Many of us took flights over the holidays to visit family. Whether it’s a short hop or an intercontinental haul, there is one constant every time you take a plane trip: “Please turn off all electronic devices.”
Airlines contend that mobile device use during flight could disrupt guidance and communication systems. This is not so for your church. Using mobile devices in church won’t disrupt your guidance: it will enhance it.
Giving apps and mobile bibles
As you look out at your congregation you likely see many people reading their bibles or using a church giving app on their smartphones or tablets. These devices are a part of their everyday lives. This is especially true of younger members. The Barna Institute recently reported findings from a survey on technology use in church. Key among their findings:
Seven out of 10 practicing Christian Millennials (70%) read Scripture on a screen. One-third of all Millennials says they read sacred Scripture on a phone or online.
Part of your church’s mission is to grow and spread the good word. By discouraging or disallowing the use of mobile devices during services, you are eliminating one of the most powerful tools to further that mission. Maintaining the idea that smartphones distract from worship is ignoring the truth.
Let your members be evangelists
Rather than thinking of smartphones as a distraction, think of them as your ally. Instead of telling your members to put away their phones, encourage them to share your message via social media during services.
Your members are connected to hundreds, thousands, or maybe hundreds of thousands of other people on Facebook, Twitter, and other social networking sites. Imagine the reach of your word if you told your members, “If I say something you like in the sermon, Tweet about it.”

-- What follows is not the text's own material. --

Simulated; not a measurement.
{"film": "Rh", "face": "Rh(111)", "precursor": "[RhCl(PF3)2]2", "co_reactants": ["NH3"], "about": "A calculated cycle of thermal atomic layer deposition (ALD), in growth on one face of the film itself, so it says nothing of nucleation on another material. Its values are calculated, and use a measurement only where they say so. The precursor and the process may never have been tried, and volatility wasn't calculated. * marks an adsorbed species, (g) a gas and (s) a solid. Formulas show which atoms are joined, and no multiple bonds.", "caveat": "In rev-vdW-DF2's tests of this slab with Cl, CO and an adatom, a finer k-mesh than the energies' moved an energy of adsorption by up to 0.01 eV (0.6%), a wider cell (where the site was the same) by 0.04 eV (2.1%), and more held layers by 0.06 eV (3.0%), where the percentages are of those energies' mean size. The clean slab has no moment in rev-vdW-DF2, but r²SCAN+rVV10 has a magnetic state that is 3 meV an atom lower, which isn't used.", "series": ["Thermal ALD on Rh(111) with NH3, in which the metal's precursor changes", "Thermal ALD on Rh(111) from [RhCl(PF3)2]2, in which the co-reactant changes", "Thermal ALD from [RhCl(PF3)2]2 and NH3, in which the film or its face changes"], "conditions": "[RhCl(PF3)2]2 at 10 Pa for 2 s, then NH3 at 100 Pa for 10 s, each followed by 5 s in vacuum. Single RhCl(PF3)2 units are in equilibrium with larger molecules, which are taken to land as such units with no barrier.", "method": {"slab": "The slab was cut from the crystal at rev-vdW-DF2's lattice (a = 3.811 Å), and is 6.6 Å thick, with its lowest 50% of atoms held.", "dft": "Plane-wave PAW DFT in our DFT code. Each adsorbed fragment and each step was calculated alone on a slab about 11 to 14 Å wide. Learned potentials proposed poses and paths, and rev-vdW-DF2 gave the structures and the adsorbates' harmonic vibrations. r²SCAN+rVV10, optB88-vdW and RPBE are single points on those. optB88-vdW is close kin to rev-vdW-DF2, so their agreement shows little. RPBE has no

Sure, they’re looking at and typing on their phones. But if they’re sharing something from your sermon that they found enlightening and inspiring, that means they are engaged. They are enthused by your message and what your church means to them, and they want their network to know.
This approach is especially true if your church uses a mobile giving app for tithes and offerings. There is no need to make your members wait until after church to use the giving app.
The “second screen” and what it means
There is a significant push by broadcasters and media companies around what is known as the “second screen.” That is, smartphones and tablets used during TV shows, movies and sports events to enhance the viewing experience.
It’s not solely up to the broadcaster, though: people are using mobile devices in conjunction with other media and events anyway. During the current football season’s first Thursday night game between the Green Bay Packers and Seattle Seahawks, 74% of all the Google searches about the game were made on mobile devices.
You’ve likely done it yourself. Remember way back before the internet when you couldn’t think of the name of the guy who was in the thing? You know, the one about the cake. You’d spend time running through the alphabet hoping to jog your memory. You’d call your mom or your friend. Now instead of wracking your brain on trivia, you pull out your smartphone and go to Google or IMDb and get your answer in seconds.
The implications for church and charitable giving are huge. Those text-to-donate commercials produce results. Encouraging your members to use their mobile giving app right there in church can increase your giving because they are emotionally connected, they’re in the moment.
Churches and the mobile device myth
From sports and movies to your church service, the world is increasingly an interactive place. A great deal of this interaction takes place digitally from our mobile devices. From the same Barna Institute report:
The one-way communication from pulpit to pew is not how millennials experience faith. By nature of digital connectedness, millennial life is interactive. For many of them, faith is interactive as well—whether their churches are ready for it or not. It’s an ongoing conversation, and it’s all happening on their computers, tablets and smart phones. What’s more, many of them bring their devices with them to church.
Companies and brands spend millions of dollars each year marketing to their customers trying to win hearts and minds. Your members attend church because they’ve already bought into your message. By encouraging active participation via mobile devices and offerings with your mobile giving app during church service, you are increasing your reach and furthering your mission–at no cost to you.
The truth is people are already interacting with worship via their devices. It’s time to embrace that truth.